I believe it's similar to any mortgage, except that with the "doctor loans" you get two major benefits: 1) you aren't penalized for putting little or no money down (regular mortgages would require you to pay PMI, which is an extra monthly insurance cost in case you default on the loan and take off), and 2) the large amount of med school debt you may or may not have is not considered in the application.
So with a "doctor loan" the amount you can borrow has nothing to do with your amount of student loan debt, if I understand it correctly. Otherwise though it's the same as with any other mortgage; your total borrowing power is capped at a certain percentage of your monthly income, and is adversely affected by other debt, such as credit card debt or car loans. This means it will vary depending on what your salary will actually be (which can range from ~$38,000 to $48,000 depending on where you're doing your residency). The actual percentage may vary from lender to lender (I'm not sure of this), but they all basically won't allow you to borrow so much that your mortgage payment + homeowners insurance + property taxes will end up eating too large a chunk of your paycheck.

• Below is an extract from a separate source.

Calculated properties

Pb3Zr2O7 (No. 139) was studied in PBEsol, where its average volume per atom equals 14.9 Å³/atom.
Within PBEsol+D3(BJ), SnZnO2 (No. 11) is found to have an electron band mass of 0.39 m₀.
Within PBE, Sc2GaN3 (No. 15) is found to have an E_form of -1.22 eV/atom.
NbCr3C4 (No. 47) (in the VCr3C4 lattice) was studied in PBE, where its average nearest-neighbor distance ⟨d_NN⟩ equals 2.009 Å and its ⟨d⟩ from the Nb site to its 6 NNs equals 2.104 Å.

A number of mortgage sites have "how much can I afford" calculators that can help you estimate this.
Here's the eloan.com calculator:
http://www.eloan.com/s/affordability/calc_afford?sid=Ar6S0r7EWUOTFUyesBOt34b9iHE&user=&mcode=
This calculator is somewhat limited in its utility as you can only choose from a 15-yr or 30-yr mortgage and assumes that you'll be penalized for putting less than 20% down (which is true for a standard mortgage, but NOT for a "doctor loan"), but it helps give you a basic idea. Use something like 6 or 6.5% for the interest rate.
(if the link doesn't work just go to
www.eloan.com and click "tools and calculators," then select "home affordability calculator" from the pull-down menu and click "go")

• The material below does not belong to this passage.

Computed values

When the Cd_Al defect (site 2 of 2) in NbNiAl2 (I-4m2, No. 119) (25% Cd) is calculated with r²SCAN, the lattice parameter along the a axis is 3.872 Å, the cell length c is 8.092 Å, the average distance from the dopant site to its 12 nearest neighbors is 2.788 Å and the change in cell volume per atom is 4.364 %. We ran r²SCAN on the Os_Fe defect in FeAl3Si2 (Pbcn, No. 60) (1 in 4) and found that its lattice parameter along the a axis is 6.082 Å, its lattice parameter b is 6.080 Å, its cell length c is 9.466 Å, its average distance from the dopant site to its 10 nearest neighbors is 2.541 Å and its change in cell volume per atom is 2.598 %. We ran r²SCAN on the Ca_Ag defect in chalcopyrite AgInSe2 (I-42d, No. 122) (1 in 8) and found that its lattice parameter along the a axis is 6.206 Å, its cell length c is 11.98 Å, its average distance from the dopant site to its 4 nearest neighbors is 2.835 Å and its change in cell volume per atom is 2.777 %. When Ru3Co6Cu5 (P3m1, No. 156) is calculated with GGA-PBEsol (remark: doubtful), the lattice parameter along the a axis is 2.556 Å and the cell length c is 28.49 Å. When the Sc_Ti defect in TiTa4NbC6 (Pmm2, No. 25) (1 in 4) is calculated with r²SCAN, the lattice parameter along the a axis is 3.150 Å, the lattice parameter b is 4.457 Å, the cell length c is 9.446 Å, the average distance from the dopant site to its 6 nearest neighbors is 2.260 Å and the change in cell volume per atom is 0.624 %. We ran r²SCAN on Sc6MnGa5 (Immm) and found that its lattice parameter along the a axis is 4.679 Å, its lattice parameter b is 6.596 Å and its cell length c is 13.99 Å. When the Pt_Ta defect in wolframite InTaO4 (P2/c, No. 13) (25% Pt) is calculated with HSE, the lattice parameter along the a axis is 4.805 Å, the lattice parameter b is 5.769 Å, the cell length c is 5.203 Å, the average distance from the dopant site to its 6 nearest neighbors is 1.973 Å and the change in cell volume per atom is -0.437 %. When the In_Ge defect in WGe2 (I4/mmm, No. 139) (1 in 18) is calculated with r²SCAN, the lattice parameter along the a axis is 3.335 Å, the cell length c is 8.252 Å, the average distance from the dopant site to its 10 nearest neighbors is 2.785 Å and the change in cell volume per atom is 1.587 %.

Here's another calculator:
http://home.ingdirect.com/products/products.asp
(click the "solutions calculator" link; note that this automatically subtracts 20% from the property value, assuming you'd be making a 20% down payment to avoid PMI, which again isn't necessarily the case with a "doctor loan")
By the way, I don't believe that a good credit score significantly affects the total amount of loan you'd qualify for. Rather, it may help you get a better interest rate, so you'd pay less in the long run.
On a salary of around $40,000, I think you can reasonably expect to borrow $160,000, maybe $180,000 if you're lucky. But perhaps the doctor loans programs allow you to borrow more...does anyone know???